» **Exercise goal**
Every record, from the first line to the last, needs to be given again exactly.

[Stored data]
*** Block opens ***

Simulation summary

formula  symmetry  case  theory  remark  V/N [Å³ per atom]  observed
rock-salt InAs  Fm-3m  -2% isotropic strain within the (001) plane  r2SCAN+SOC  -  22.2  unstrained InAs (F-43m): volume 27.79 Å³/atom (diffraction)
Cd3HgZn2Te6  P3m1  -  Stillinger-Weber (force field)  -  31.9  -
Pb<sub>3</sub>ZnSe<sub>3</sub>Te  R3m  -  MACE-MPA-0 (machine-learned potential)  -  29.5  -
TiNbCN  P2<sub>1</sub>/m  -  OFR2  -  10.3  -
CaGe<sub>2</sub>Te<sub>3</sub>  Immm  -  DFT-LDA  -  26.9  -
In2Ga2BAs5  I-4m2  -  HISS  -  22.5  -
BaGaPO  P3m1  -  TM  -  21.5  -
MgRu<sub>2</sub>Al<sub>3</sub>  P4/mmm  -  DFT-LDA  -  14.4  -
HfMoS<sub>3</sub>Te  P3m1  pressure: 4 GPa  rVV10  -  20.4  -
PdSe<sub>2</sub>Br<sub>6</sub>  P-1  -  optB88-vdW  -  28.5  -
Pd3Pt3Ag2  P2/m  -  vdW-DF2  -  17.7  -
Heusler MnFe<sub>2</sub>Si  -  +0.8% isotropic strain within the (110) plane  HSE  doubtful  12.3  unstrained MnFe2Si (Fm-3m): volume 10.92 Å³/atom (diffraction)
GePb<sub>2</sub>  P3m1  -  DFT-LDA  -  34.2  -
MgIr<sub>2</sub>Ga  P4/mmm  -  r2SCAN+rVV10  -  13.9  -
Ba2Zn4AlGaPb2  Amm2  -  HSE  -  25.2  -
ordered BeZn<sub>0.5</sub>Cd<sub>0.5</sub>Te<sub>2</sub>  Pc  -  HSEsol  -  25.9  -
ordered In<sub>0.5</sub>Ga<sub>0.5</sub>As  R3m  -  r²SCAN  -  25.6  -
ordered YTa<sub>0.5</sub>Nb<sub>0.5</sub>O<sub>4</sub>  P2  -  HSEsol+SOC  -  11.9  -
KTlGe  P-6m2  -  r²SCAN  -  33.5  -
TaRhRu  P6<sub>3</sub>/mmc  -  r²SCAN  -  15.0  -
tetragonal AgGaS<sub>2</sub>  -  +1.5% [001] uniaxial strain  r2SCAN+D3(BJ)  -  21.2  unstrained AgGaS2 (I-42d): volume 21.30 Å³/atom (diffraction)
Pd<sub>5</sub>Ge  C2/m  -  BLYP  -  16.5  -
SrMg<sub>2</sub>N<sub>2</sub>  P-3m1  -  r²SCAN  -  14.3  -
Ru2IrAg  Pmmm  -  r²SCAN  -  14.6  -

DFT results

[HSE] Li₃Mg₂NbO₆ (space group Fddd, orthorhombic): volume = 9.2 Å³ per atom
| compound | symmetry | functional | density of states within about 0.2 eV of the Fermi level [states/eV per atom] |
|---|---|---|---|
| GaNiPtCu | P4/nmm | HISS | 0.215 |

Calculated properties

Q: What does MACE-MPA-0 (machine-learned potential) give for Au3NiCoFe (Pm)?
A: The enthalpy of mixing ΔH_mix from the Amm2 end members FeCoNi4 and FeCoAu4 is 37.19 meV per atom.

At the r²SCAN-D4//ωB97X-D3(BJ) level, gaseous GaH2(OEt) (name: ethoxodihydridogallium) (remark: not checked against measurements) shows a vertical ionization energy of 9.80 eV, an adiabatic ionization energy of 8.98 eV, an adiabatic electron affinity of 0.40 eV and an anion vertical detachment energy of 1.24 eV.
According to ωB97M-V//ωB97X-D3(BJ), gaseous RuCp(SiH3)(CO)2 (name: dicarbonyl(cyclopentadienyl)(silyl)ruthenium) (remark: not checked against measurements) has a vertical ionization energy of 8.38 eV, an adiabatic ionization energy of 7.78 eV, an adiabatic electron affinity of 0.23 eV and an anion vertical detachment energy of 1.37 eV.
At the PBE0-D3(BJ)//ωB97X-D3(BJ) level, gaseous SiH2(OSiH3) (name: dihydrido(siloxo)silicon) (remark: not checked against measurements) shows a vertical ionization energy of 8.33 eV, an adiabatic ionization energy of 7.17 eV, a vertical electron affinity of 0.64 eV, an adiabatic electron affinity of 1.40 eV and an anion vertical detachment energy of 2.16 eV.
According to B2GP-PLYP-D3(BJ)//ωB97X-D3(BJ), gaseous MoOBr2 (name: dibromooxomolybdenum) (remark: not checked against measurements) has a vertical ionization energy of 8.94 eV, an adiabatic ionization energy of 8.72 eV, a vertical electron affinity of 2.02 eV, an adiabatic electron affinity of 2.14 eV and an anion vertical detachment energy of 2.17 eV.
At the ωB97M-V//ωB97X-D3(BJ) level, gaseous HfCl3(NH2) (name: amidotrichlorohafnium) (remark: not checked against measurements) shows a vertical ionization energy of 10.46 eV, an adiabatic ionization energy of 9.85 eV, a vertical electron affinity of 0.05 eV, an adiabatic electron affinity of 0.68 eV and an anion vertical detachment energy of 2.15 eV.
At the CCSD(T)//ωB97X-D3(BJ) level, gaseous TiOI2 (name: diiodooxotitanium) (remark: not checked against measurements) shows a vertical ionization energy of 9.83 eV, an adiabatic ionization energy (the cation is rearranged) of 9.41 eV and an adiabatic electron affinity of 2.71 eV.
According to B2GP-PLYP-D3(BJ)//ωB97X-D3(BJ), gaseous VO(OH)3 (name: trihydroxooxovanadium) (remark: not checked against measurements; spin-contaminated) has a vertical ionization energy of 11.62 eV.
According to r²SCAN-D4//ωB97X-D3(BJ), gaseous SiH2(OMe)2 (name: dimethoxysilane) (remark: not checked against measurements) has a vertical ionization energy of 9.94 eV and an adiabatic ionization energy of 9.58 eV.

*** Block closes ***

» **Reply**
Simulation summary

formula  symmetry  case  theory  remark  V/N [Å³ per atom]  observed
rock-salt InAs  Fm-3m  -2% isotropic strain within the (001) plane  r2SCAN+SOC  -  22.2  unstrained InAs (F-43m): volume 27.79 Å³/atom (diffraction)
Cd3HgZn2Te6  P3m1  -  Stillinger-Weber (force field)  -  31.9  -
Pb<sub>3</sub>ZnSe<sub>3</sub>Te  R3m  -  MACE-MPA-0 (machine-learned potential)  -  29.5  -
TiNbCN  P2<sub>1</sub>/m  -  OFR2  -  10.3  -
CaGe<sub>2</sub>Te<sub>3</sub>  Immm  -  DFT-LDA  -  26.9  -
In2Ga2BAs5  I-4m2  -  HISS  -  22.5  -
BaGaPO  P3m1  -  TM  -  21.5  -
MgRu<sub>2</sub>Al<sub>3</sub>  P4/mmm  -  DFT-LDA  -  14.4  -
HfMoS<sub>3</sub>Te  P3m1  pressure: 4 GPa  rVV10  -  20.4  -
PdSe<sub>2</sub>Br<sub>6</sub>  P-1  -  optB88-vdW  -  28.5  -
Pd3Pt3Ag2  P2/m  -  vdW-DF2  -  17.7  -
Heusler MnFe<sub>2</sub>Si  -  +0.8% isotropic strain within the (110) plane  HSE  doubtful  12.3  unstrained MnFe2Si (Fm-3m): volume 10.92 Å³/atom (diffraction)
GePb<sub>2</sub>  P3m1  -  DFT-LDA  -  34.2  -
MgIr<sub>2</sub>Ga  P4/mmm  -  r2SCAN+rVV10  -  13.9  -
Ba2Zn4AlGaPb2  Amm2  -  HSE  -  25.2  -
ordered BeZn<sub>0.5</sub>Cd<sub>0.5</sub>Te<sub>2</sub>  Pc  -  HSEsol  -  25.9  -
ordered In<sub>0.5</sub>Ga<sub>0.5</sub>As  R3m  -  r²SCAN  -  25.6  -
ordered YTa<sub>0.5</sub>Nb<sub>0.5</sub>O<sub>4</sub>  P2  -  HSEsol+SOC  -  11.9  -
KTlGe  P-6m2  -  r²SCAN  -  33.5  -
TaRhRu  P6<sub>3</sub>/mmc  -  r²SCAN  -  15.0  -
tetragonal AgGaS<sub>2</sub>  -  +1.5% [001] uniaxial strain  r2SCAN+D3(BJ)  -  21.2  unstrained AgGaS2 (I-42d): volume 21.30 Å³/atom (diffraction)
Pd<sub>5</sub>Ge  C2/m  -  BLYP  -  16.5  -
SrMg<sub>2</sub>N<sub>2</sub>  P-3m1  -  r²SCAN  -  14.3  -
Ru2IrAg  Pmmm  -  r²SCAN  -  14.6  -

DFT results

[HSE] Li₃Mg₂NbO₆ (space group Fddd, orthorhombic): volume = 9.2 Å³ per atom
| compound | symmetry | functional | density of states within about 0.2 eV of the Fermi level [states/eV per atom] |
|---|---|---|---|
| GaNiPtCu | P4/nmm | HISS | 0.215 |

Calculated properties

Q: What does MACE-MPA-0 (machine-learned potential) give for Au3NiCoFe (Pm)?
A: The enthalpy of mixing ΔH_mix from the Amm2 end members FeCoNi4 and FeCoAu4 is 37.19 meV per atom.

At the r²SCAN-D4//ωB97X-D3(BJ) level, gaseous GaH2(OEt) (name: ethoxodihydridogallium) (remark: not checked against measurements) shows a vertical ionization energy of 9.80 eV, an adiabatic ionization energy of 8.98 eV, an adiabatic electron affinity of 0.40 eV and an anion vertical detachment energy of 1.24 eV.
According to ωB97M-V//ωB97X-D3(BJ), gaseous RuCp(SiH3)(CO)2 (name: dicarbonyl(cyclopentadienyl)(silyl)ruthenium) (remark: not checked against measurements) has a vertical ionization energy of 8.38 eV, an adiabatic ionization energy of 7.78 eV, an adiabatic electron affinity of 0.23 eV and an anion vertical detachment energy of 1.37 eV.
At the PBE0-D3(BJ)//ωB97X-D3(BJ) level, gaseous SiH2(OSiH3) (name: dihydrido(siloxo)silicon) (remark: not checked against measurements) shows a vertical ionization energy of 8.33 eV, an adiabatic ionization energy of 7.17 eV, a vertical electron affinity of 0.64 eV, an adiabatic electron affinity of 1.40 eV and an anion vertical detachment energy of 2.16 eV.
According to B2GP-PLYP-D3(BJ)//ωB97X-D3(BJ), gaseous MoOBr2 (name: dibromooxomolybdenum) (remark: not checked against measurements) has a vertical ionization energy of 8.94 eV, an adiabatic ionization energy of 8.72 eV, a vertical electron affinity of 2.02 eV, an adiabatic electron affinity of 2.14 eV and an anion vertical detachment energy of 2.17 eV.
At the ωB97M-V//ωB97X-D3(BJ) level, gaseous HfCl3(NH2) (name: amidotrichlorohafnium) (remark: not checked against measurements) shows a vertical ionization energy of 10.46 eV, an adiabatic ionization energy of 9.85 eV, a vertical electron affinity of 0.05 eV, an adiabatic electron affinity of 0.68 eV and an anion vertical detachment energy of 2.15 eV.
At the CCSD(T)//ωB97X-D3(BJ) level, gaseous TiOI2 (name: diiodooxotitanium) (remark: not checked against measurements) shows a vertical ionization energy of 9.83 eV, an adiabatic ionization energy (the cation is rearranged) of 9.41 eV and an adiabatic electron affinity of 2.71 eV.
According to B2GP-PLYP-D3(BJ)//ωB97X-D3(BJ), gaseous VO(OH)3 (name: trihydroxooxovanadium) (remark: not checked against measurements; spin-contaminated) has a vertical ionization energy of 11.62 eV.
According to r²SCAN-D4//ωB97X-D3(BJ), gaseous SiH2(OMe)2 (name: dimethoxysilane) (remark: not checked against measurements) has a vertical ionization energy of 9.94 eV and an adiabatic ionization energy of 9.58 eV.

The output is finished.